▶ [Provided text]:
+ + +
Not the "we need to raise money" wall or the "we need a better strategy" wall.
The "why the f&*k is Slack not syncing with Google Calendar" wall.
You know the one.
The CEO or GM becomes the unofficial IT department. Resetting passwords. Managing subscriptions nobody remembers signing up for. Debugging integrations at 10pm because the automated emails are firing five times instead of once.
Death by a thousand paper cuts. And you don't even realize you're bleeding.
At Sagan, I looked at our internal tech channel last week. In SEVEN DAYS, this came through:
HubSpot access requests for the sales team
Airtable table restructuring for account management
Video intros broken on the member portal
Duplicate automated emails firing 5x
Interview tool throwing errors
Google Drive permissions cleanup
Credit card setup for Tiktok Ads
Calendly link configuration
Security warnings on vibe-coded websites
Grok AI access provisioning
Dashboard bugs where candidates weren't showing up
One week. Every single one of those used to land on someone's desk who had other things to do.
The Invisible Tax
Once you're past 20 employees, your vendor stack grows faster than your team. Every new hire needs access to 6 tools. Every tool talks to 3 other tools. Every integration breaks in ways that are just annoying enough to ignore but expensive enough to matter.
And the person "handling IT" is usually someone who has a totally different job they're supposed to be doing.
Your ops person is debugging Airtable automations instead of building processes. Your account managers are filing tech tickets instead of managing accounts. Your CEO is on a Zoom call explaining how to get edit access to a Google Drive folder.
Enter Sreejith
He has zero traditional IT experience. No certifications. No computer science degree. No years at Accenture configuring enterprise firewalls.
He's just smart and he gives a shit.
That's the whole profile. Someone who's organized, learns fast, and actually cares whether the tools work. Someone who wakes up thinking about why the automated alert sent duplicate emails instead of just marking the ticket "closed."
We put him in charge of IT operations. Not "technology strategy." Not "digital transformation." IT. Ops. The unsexy stuff.
+ + +
▶ [Exercise]:
Three short questions on the text about IT operations at Sagan:
(a) How many times were the duplicate automated emails in the internal tech channel firing?
(b) Past how many employees does the vendor stack grow faster than the team?
(c) What was Sreejith put in charge of?
+ + +
PET-OMAD-S (machine-learned potential) gives body-centered tetragonal In (+2% strain applied along the [100] axis) a V/N of 25.6 Å^3/atom. When unstrained In (I4/mmm) is measured, the volume is 25.49 Å³/atom (diffraction).

DFT-PBE gives CaWO<sub>4</sub> (space group I4<sub>1</sub>/amd) a V/N of 15.6 Å^3/atom. In experiments on CaWO4 (I41/a), the volume is 13.02 Å³/atom (298 K, diffraction).

DFT-PBEsol gives InGaP2 (space group P3m1) a V/N of 22.7 Å^3/atom.

MEAM (force field) gives B2 CoAl (space group Pm-3m) (at p = 5 GPa) a V/N of 11.4 Å^3/atom.

DFT-PBEsol predicts that B<sub>2</sub>AlN<sub>3</sub> (space group P3m1) has a V/N of 7.4 Å^3/atom.

CHGNet 0.3.0 (machine-learned potential) predicts that CsCl-type MgY (+0.8% strain applied along the [110] axis) has a V/N of 27.5 Å^3/atom. Measurements on unstrained MgY (Pm-3m) find a volume of 27.20 Å³/atom (diffraction).

PET-MAD-S 1.6 (machine-learned potential) predicts that delta′-NbN (at p = 8 GPa) has a V/N of 10.4 Å^3/atom. Measurements on NbN (P63/mmc) at ambient pressure find a volume of 10.55 Å³/atom (diffraction).

PET-MAD-S 1.6 (machine-learned potential) predicts that wurtzite ZnO (space group P6<sub>3</sub>mc) (biaxial ε<sub>∥</sub> = +1.2%, (0001) plane) has a V/N of 11.9 Å^3/atom. As measured, unstrained ZnO (P63mc) has a volume of 11.80 Å³/atom (diffraction).

DFT-PBEsol gives TaW (space group Pm-3m) a V/N of 16.5 Å^3/atom.

DFT (LDA) predicts that In<sub>4</sub>As<sub>3</sub>Sb (space group I-42m) has a V/N of 28.8 Å^3/atom.

DFT-PBE gives alpha-Sn (space group Fd-3m) a V/N of 36.5 Å^3/atom. When it is measured, the volume is 34.19 Å³/atom (diffraction).

PET-OMat-S (machine-learned potential) gives B1 YS a V/N of 21.1 Å^3/atom. In experiments on it, the volume is 20.65 Å³/atom (diffraction).

Stillinger-Weber (force field) predicts that wurtzite ZnS (space group P6<sub>3</sub>mc) (+0.5% strain applied along the [0001] axis) has a V/N of 19.8 Å^3/atom. Measurements on unstrained ZnS (P63mc) find a volume of 19.81 Å³/atom (diffraction).

PBE+D3(BJ) predicts that KO<sub>3</sub>Cl phase II has a V/N of 16.6 Å^3/atom. As measured, KO3Cl (P21/m) has a volume of 17.05 Å³/atom (diffraction).

r²SCAN+D4 predicts that LaOCl (space group P4/nmm) has a V/N of 19.4 Å^3/atom. In experiments on it, the volume is 19.47 Å³/atom (293 K, diffraction).

PET-OMAD-S (machine-learned potential) predicts that Ba<sub>2</sub>CuO<sub>2</sub>I (space group R-3m) has a V/N of 27.1 Å^3/atom. Measurements on Ba2CuO2I (P21/m) find a volume of 28.10 Å³/atom (diffraction).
+ + +
▶ [Answer section]:
(a) 5 times (5x)
(b) 20
(c) IT operations